Only the lines of the data below from the one with "Answer: net magnetic moment 0.00 μB per atom" through the one with "Task: estimate the PBE+D3(BJ)" are wanted. Repeat them exactly.

*** Stored data Section Begins ***

Calculated properties

Within MACE-MPA-0 (machine-learned potential), Sn3Si5 (R3m) is found to have a minimum optical phonon frequency ω_min at the Γ point (imaginary modes negative) of 49.18 1/cm. Within PBEsol, HfBaSiO5 (C2/c) is found to have a minimum optical phonon frequency ω_min at the Γ point (imaginary modes negative) of 27.86 1/cm, an average high-frequency dielectric constant of 3.741 and a polarization-averaged long-wavelength refractive index of 1.934. Within EAM (force field), PtAu2 (C2/m) (-1.2% uniaxial strain along [100]) is found to have a minimum optical phonon frequency ω_min at the Γ point (imaginary modes negative) of 73.99 1/cm. Ti3W2Ru (P4/mmm) was studied in SevenNet-0 (machine-learned potential), where its minimum optical phonon frequency ω_min at the Γ point (imaginary modes negative) equals 65.10 1/cm. OsCsF6 (R-3) (under uniaxial strain of -1.5% in the [1-100] direction) was studied in PBEsol, where its minimum optical phonon frequency ω_min at the Γ point (imaginary modes negative) equals 47.41 1/cm. Within PBEsol, ZnPd2V (P4/mmm) (lattice parameters set to VNi2Zn values) is found to have a minimum optical phonon frequency ω_min at the Γ point (imaginary modes negative) of 149.4 1/cm. PdEuGe3 (I4mm) (lattice parameters set to EuNiGe3 values) was studied in SevenNet-l3i5 (machine-learned potential), where its minimum optical phonon frequency ω_min at the Γ point (imaginary modes negative) equals 48.99 1/cm. Ba2GaAl (R3m) was studied in r2SCAN, where its minimum optical phonon frequency ω_min at the Γ point (imaginary modes negative) equals 53.74 1/cm. Within MACE-MPA-0 (machine-learned potential), BaCuSn3 (I4mm) (+1% biaxial strain in the (100) plane, other dimensions held) is found to have a minimum optical phonon frequency ω_min at the Γ point (imaginary modes negative) of 55.76 1/cm. SnCu2Te3 (Imm2) was studied in LDA, where its minimum optical phonon frequency ω_min at the Γ point (imaginary modes negative) equals 44.87 1/cm. Within PBEsol, CuNiRhTi (Pmmm) is found to have a minimum optical phonon frequency ω_min at the Γ point (imaginary modes negative) of 168.8 1/cm. Mg3Ge2ZnO6 (Pm) was studied in r2SCAN+rVV10, where its minimum optical phonon frequency ω_min at the Γ point (imaginary modes negative) equals -230.9 1/cm. Mg2In2S2Se3 (P-3m1) was studied in LDA, where its minimum optical phonon frequency ω_min at the Γ point (imaginary modes negative) equals 26.59 1/cm. AlYF6 (Fm-3m) was studied in r2SCAN, where its minimum optical phonon frequency ω_min at the Γ point (imaginary modes negative) equals -25.45 1/cm, its average high-frequency dielectric constant equals 1.887, its polarization-averaged long-wavelength refractive index equals 1.374 and its birefringence Δn (ne − no) equals 0.000. RuSi (Pnma) was studied in SevenNet-l3i5 (machine-learned potential), where its minimum optical phonon frequency ω_min at the Γ point (imaginary modes negative) equals 98.90 1/cm. Within PBEsol, ZnCaGe (P63mc) (P = 0.5 GPa) is found to have a minimum optical phonon frequency ω_min at the Γ point (imaginary modes negative) of 86.76 1/cm. Al3InPAs3 (Pmm2) (P = 8 GPa) was studied in r2SCAN, where its minimum optical phonon frequency ω_min at the Γ point (imaginary modes negative) equals 51.53 1/cm, its average high-frequency dielectric constant equals 8.367 and its polarization-averaged long-wavelength refractive index equals 2.893. Within r2SCAN, L12 PtPd3 (Pm-3m) is found to have a minimum optical phonon frequency ω_min at the Γ point (imaginary modes negative) of 133.8 1/cm, an electron-phonon coupling parameter of 0.443 and an electronic MFP λe (T = 300 K) of 6.440 nm. SnInNb (Cmcm) was studied in r2SCAN, where its minimum optical phonon frequency ω_min at the Γ point (imaginary modes negative) equals 68.94 1/cm. Within r2SCAN, Be2SSe (I-42d) (P = 5 GPa) is found to have a minimum optical phonon frequency ω_min at the Γ point (imaginary modes negative) of 166.4 1/cm, a Tr(κL)/3 at 300 K of 67.87 W/m-K, a κL (⊥ c, 300 K) of 67.17 W/m-K, a lattice thermal conductivity κL along c at 300 K of 69.29 W/m-K and an average lattice thermal conductivity of the isotopically pure crystal at 300 K of 89.18 W/m-K. Within r2SCAN, Pb4SnS2Te3 (Cm) is found to have a minimum optical phonon frequency ω_min at the Γ point (imaginary modes negative) of 27.99 1/cm. Within r2SCAN, In5GaS8 (I-4) is found to have a minimum optical phonon frequency ω_min at the Γ point (imaginary modes negative) of 25.09 1/cm. MnBaO2 (Cmcm) (lattice parameters set to BaCuO2 values) was studied in MACE-MPA-0 (machine-learned potential), where its minimum optical phonon frequency ω_min at the Γ point (imaginary modes negative) equals -33.32 1/cm. Bi2AsS (R-3m) was studied in PBEsol, where its minimum optical phonon frequency ω_min at the Γ point (imaginary modes negative) equals 51.70 1/cm. Within PET-OMat-S (machine-learned potential), Al2GaInN4 (I-42m) is found to have a minimum optical phonon frequency ω_min at the Γ point (imaginary modes negative) of 171.5 1/cm. Within PBEsol, Pb5Se4Te (Immm) is found to have a minimum optical phonon frequency ω_min at the Γ point (imaginary modes negative) of 20.97 1/cm. Within MACE-MPA-0 (machine-learned potential), TaLaBa2O6 (R-3) (under uniaxial strain of +1.6% in the [1-100] direction) (remark: doubtful: the cells may differ in a second way, such as a distortion that only some of them made, so their differences needn't come from the stated change) is found to have a minimum optical phonon frequency ω_min at the Γ point (imaginary modes negative) of 62.06 1/cm. LiSeSbS (Pm) was studied in PET-OMAD-S (machine-learned potential), where its minimum optical phonon frequency ω_min at the Γ point (imaginary modes negative) equals 59.87 1/cm. Within PBEsol, Ga7P2AsSb4 (R3m) is found to have a minimum optical phonon frequency ω_min at the Γ point (imaginary modes negative) of 29.06 1/cm, a Tr(κL)/3 at 300 K of 14.64 W/m-K, a κL (⊥ c, 300 K) of 15.81 W/m-K and an average lattice thermal conductivity of the isotopically pure crystal at 300 K of 14.89 W/m-K. Ba2Cu2STeSe (Cm) (-1% biaxial strain in the (001) plane) was studied in r2SCAN, where its minimum optical phonon frequency ω_min at the Γ point (imaginary modes negative) equals 49.86 1/cm. Within HSE06, CdPdInBa (R3m) is found to have a minimum optical phonon frequency ω_min at the Γ point (imaginary modes negative) of 60.20 1/cm. AgIn (P63/mmc) was studied in rev-vdW-DF2, where its minimum optical phonon frequency ω_min at the Γ point (imaginary modes negative) equals 88.39 1/cm.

First-principles data

Task: estimate the r2SCAN result for TaSiCSn (space group Pmm2) (external pressure of 5 GPa).
Answer: calculated band gap 0.00 eV

Measurements on Au3Mg (Cmcm) find a volume of 16.92 Å³/atom (diffraction).
Task: estimate the LDA result for Au3Mg (space group Pm-3m).
Answer: volume 16.6 Å³ per atom

Task: estimate the r2SCAN result for Sb4PI (space group P4mm).
Answer: calculated band gap 0.00 eV

Task: estimate the GFN1-xTB (tight binding) result for AlB3N2P2 (space group P3m1).
Answer: calculated band gap 0.00 eV

Task: estimate the MS2 result for Ca2CuO2Cl2 (space group I4/mmm).
Answer: density of states within about 0.2 eV of the Fermi level 0.109 states/eV per atom

Task: estimate the PBE result for Ti5SiN8 (space group F-43m) (under biaxial strain of -2% in the (001) plane).
Answer: volume 10.3 Å³ per atom

Task: estimate the PBE result for WNi2Al (space group Fm-3m) (in the unit cell of TiNi2Al).
Answer: net magnetic moment 0.00 μB per atom

Q: What does r²SCAN+rVV10 give for Li2CaGeO4 (space group I-42m) (under biaxial strain of -1.5% in the (001) plane)?
A: The hole mass (harmonic mean over directions) is 2.721 m_e, the energy relative to the unstrained cell is 3.073 meV/atom and the mean in-plane stress, positive in tension is -3.035 GPa.

Task: estimate the PBE+D3(BJ) result for VSSe (space group P3m1) (on the lattice of NbSSe).
Answer: density of states within about 0.4 eV of the Fermi level 0.488 states/eV per atom, spin polarisation near the Fermi level -22.56 % and largest spin moment on one atom 0.931 μB

When unstrained AlAs (F-43m) is measured, the electron mass is 0.71 m_e (low temperature).
Q: What does RPBE give for AlAs (+1.5% uniaxial deformation along [111])?
A: The mean electron effective mass is 0.33 electron masses.

Q: What does PET-MAD-S 1.6 (machine-learned potential) give for AuAg9In2 (space group Cmmm) (remark: without LO-TO splitting)?
A: The highest zone-center phonon frequency is 150 cm⁻¹.

Task: estimate the r2SCAN result for Zr2TiPdSi4 (space group Pm) (+4.5% uniaxial strain along [001], other dimensions held).
Answer: calculated band gap 0.00 eV

Q: What does r2SCAN give for Cd5SeTe4 (space group I4/mmm)?
A: The density of states within about 0.2 eV of the Fermi level is 0.350 states/eV per atom.

Task: estimate the optB88-vdW result for CoNiCuAl3 (space group Amm2) ([100], [001] shear strain component = +4.5%).
Answer: calculated band gap 0.00 eV

Task: estimate the PBEsol result for a sheet of SiPH6F.
Answer: calculated smallest direct gap 5.189 eV

Task: estimate the r2SCAN result for Ni3Cu3In2 (space group R-3m) (remark: doubtful: it includes the strain energy of another functional's geometry).
Answer: formation energy 0.01 eV per atom

Task: estimate the r2SCAN result for Hf3TiO8 (space group P2/m).
Answer: shortest distance from Hf to its first shell of neighbours 2.063 Å and longest distance from Hf to its first shell of neighbours 2.082 Å

Task: estimate the PBE result for Ga3AlP3As (space group Amm2) (-1.2% uniaxial strain along [100]).
Answer: lattice constant a 3.888 Å, lattice constant b 7.872 Å, lattice constant c 11.18 Å, density 3.922 g/cm³, mean distance to the nearest neighbour 2.389 Å and shortest distance from P to its first shell of neighbours 2.374 Å

Q: What does MACE-MPA-0 (machine-learned potential) give for Zn4SnS6 (space group Cc)?
A: The volume is 22.7 Å³ per atom.

In the lab, Ge (Fd-3m) shows a volume of 22.64 Å³/atom (298 K, diffraction).
Task: estimate the PBE result for 4H-Ge.
Answer: volume 24.0 Å³ per atom

Task: estimate the PBEsol result for Au2ZnSiS4 (space group I-42m) (external pressure of 4 GPa).
Answer: volume 19.1 Å³ per atom

Task: estimate the PBEsol result for BaSrIrO4 (space group I4mm).
Answer: volume 14.3 Å³ per atom

Task: estimate the LDA result for AgCu3O2 (space group Cmce) (under biaxial strain of -1% in the (001) plane) (remark: doubtful).
Answer: mean in-plane stress, positive in tension -0.456 GPa

Q: What does PBEsol give for Cu2PdSn (space group P21/m) (under biaxial strain of -1% in the (001) plane)?
A: The volume is 14.4 Å³ per atom.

*** Stored data Section Ends ***

Result for this task:
Answer: net magnetic moment 0.00 μB per atom

Q: What does r²SCAN+rVV10 give for Li2CaGeO4 (space group I-42m) (under biaxial strain of -1.5% in the (001) plane)?
A: The hole mass (harmonic mean over directions) is 2.721 m_e, the energy relative to the unstrained cell is 3.073 meV/atom and the mean in-plane stress, positive in tension is -3.035 GPa.

Task: estimate the PBE+D3(BJ) result for VSSe (space group P3m1) (on the lattice of NbSSe).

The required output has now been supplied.